__TASK ITEM__.
In the blog post about the Halloween 2 party, what shapes were the gingerbread cookies made in?
EXCERPTED PASSAGE Start Marker
Friday, February 17, 2012

Halloween 2: Feburary 10 (approximately)




Because you just can't get enough of a good thing. And some other holidays are just too scary.

The missus and I threw a Halloween 2 party for our and mostly my friends. It was our and mostly my idea, because Valentine's Day is silly, a scam, offensive, fraudulent, and way too pink for a man as butch as I am. So we picked a Friday night because I have to work Saturday nights, invited all the people we thought would come and then some we hoped might. Although we forgot about her cousins- darn. And I made it a pot luck so we and mostly I would not have to cook everything. The day before we whipped up a half order (75 cookies) of gingerbread hippos, dinosaurs, and elephants with my cute cutter shapes, then decorated them with sprinkles and Teresa's fine from-scratch frosting. They were cute. Then we put together a spooky haunted house gingerbread kit I bought on clearance in November and tucked away for a rainy day because you never know when a Halloween might attack you suddenly- just look how many sequels there are by that very name.

For our dinner contribution, I made my famous Chinese slow pork which normally goes on tostadas or fresh-fried tortillas from scratch, but was just a stand alone. Chinese aromatic spices, brown sugar and green diced chiles. It was as usual a big hit and provided left-overs. Goes great in a salad, an omelette, or over pasta or rice. Teresa boiled a box of "Mother In Law's Tongue" pasta I bought at a World Market store- $6.98 a pound- but fun. It was so pricey that I had saved it for 3 years. The best by date was a 2010. Whoops. But it was still fresh. It is dried after all. And a popular hit. Pictured above.
EXCERPTED PASSAGE End Marker
EXERCISE DATA Start Marker
First-principles data

triclinic Ga₄InAs₂P₃ (P1); r2SCAN (remark: doubtful: it includes the strain energy of another functional's geometry); energy of mixing from InGa4As5 and InGa4P5 in the I-4 structure: 2.211 meV/atom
EXERCISE DATA End Marker
__OUTPUT FOR THIS EXERCISE__.
Hippos, dinosaurs, and elephants.